Splunk> Winning the War on Error

I’ve been using Splunk professionally over the last several years, and I’ve become a big fan of using it for my data processing needs. Splunk is very very good about ingesting just about any kind of event data, optionally extracting fields at search time, and providing tools to graph that data, find trends, and see what is really happening on your platform. This is important when your platform consists of thousands of servers, as it does at my day job!

While Splunk can handle events in timestamp key=value key2=value2 format, it also has support for dozens of standardized formats such as syslog, Apache logs, etc. If your data is in a customized format, no problem! Splunk can extract that data at either index or search time! Finally, there’s the Search Processing Language, which is like SQL but for your event data. With SPL, you can run queries, generate graphs, and combine them all programatically.

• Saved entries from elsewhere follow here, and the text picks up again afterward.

Simulation summary

formula, space group, system, functional, remark, work function [eV]
CaLa2As2, P4/mbm, "(100) surface, 8.0 Å film", HSE, -, 2.97
AuAsTe, "P2₁/c, monoclinic", "(001) face, 12.9 Å thick film", HSE, -, 5.10
La₃Ru₂Cu₄, "C2/m, monoclinic", "(010) face, 8.4 Å thick film", HSE, -, 3.20
Nb₅Ru₆Pd, "Immm, orthorhombic", "(001) face, 12.7 Å thick film", HSEsol, -, 4.71
Sr2ZnAl3, Cm, "(010) surface, 7.0 Å film", r²SCAN, -, 3.08
LaPdGa₂Si, "Imm2, orthorhombic", "(100) face, 8.4 Å thick film", r2SCAN+SOC, -, 3.98
Hf₃RhCu₂, -, "(110) film, approx. thickness: 9 Å, orientation: {110} (parent cubic basis)", r²SCAN, -, 4.03
PdAuAl4, P4/mmm, "(101) surface, 3.4 Å film", GGA-PBEsol, doubtful, 4.24
RuAsSe, "P2₁, monoclinic", "(001) face, 8.5 Å thick film", LDA, -, 5.20
NbW₂, "Cmmm, orthorhombic", "(010) face, 13.5 Å thick film", GGA-PBEsol, -, 4.64
Mg₃Sc₃Pd₂Au, "P6̄2m, hexagonal", "(101̄0) face, 12.4 Å thick film", HSE, -, 3.49
Au₄Ag₃Sn₂, "C2/m, monoclinic", "(100) face, 13.1 Å thick film", GGA-PBEsol, -, 4.39
Mo₂RuNi, "I4/mmm, tetragonal", "(100) face, 3.8 Å thick film", HSE, doubtful, 4.28
Hf₂ZnSi, -, "(010) film, ≈9-Å-thick layer with the outermost Zn substituted by Ga, indices in the ordered crystal's lattice basis", HSE, -, 4.09
Zr2Al3, -, "(110) film, about 9 Å thick ({210} on the underlying cubic axes)", v2-sregTM, -, 3.73
RuPdGa2, -, "(110) film, about 9 Å thick", HISS, doubtful, 4.89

So yeah, I’m a huge fan of Splunk. One thing I use it for out of the of office is to graph the health of my Internet connection. This is useful both for when I’m at home and when I am traveling–I just feed the output of ping into Splunk and then I can get graphs of packet loss and network latency.

Let’s just jump into an example screen–here’s what I saw when I was a friend’s place and I uploaded a video to YouTube:

I was on their wireless network and wanted to make sure that my upload didn’t cause any network issues. So I pulled up the dashboard after I was done and was able to confirm that while I caused some latency, the packet loss was minimal.

How about another screen:

Taken from a mobile hotspot on an Amtrak train going through a tunnel on the way to Baltimore station

The above dashboard was taken while I was on Amtrak–I was on my personal hotspot and we went through a tunnel which caused a complete loss of Internet connectivity for a couple of minutes. I watched this one unfold in realtime by putting Splunk on “real-time” mode, and was able to just sit back and wait until Internet connectivity came back–I didn’t have to keep trying to refresh a webpage or anything like that

Installing the App

First, make sure you have Docker installed on your machine. Once you do, you can stand up a container running this project with this command:

SPLUNK_START_ARGS=--accept-license \
   bash <(curl -s https://raw.githubusercontent.com/dmuth/splunk-network-health-check/master/go.sh)

Running that command will print up a confirmation screen so that you can back out and change any options (such as hosts to ping), and when you’re ready, just hit <ENTER> to start the container.

Then, go to http://localhost:8000/ and log in with admin/password to view the dashboard. By default, google.com, 8.8.8.8 (Google’s DNS resolver), and 1.1.1.1 (CloudFlare’s DNS resolver) will be pinged.

To add additional hosts or have a different admin password, it is just a matter of setting the right environment variables. Documentation of that, and the the underlying Dockerfiles and scripts can be found on the web at:

https://github.com/dmuth/splunk-network-health-check

Enjoy!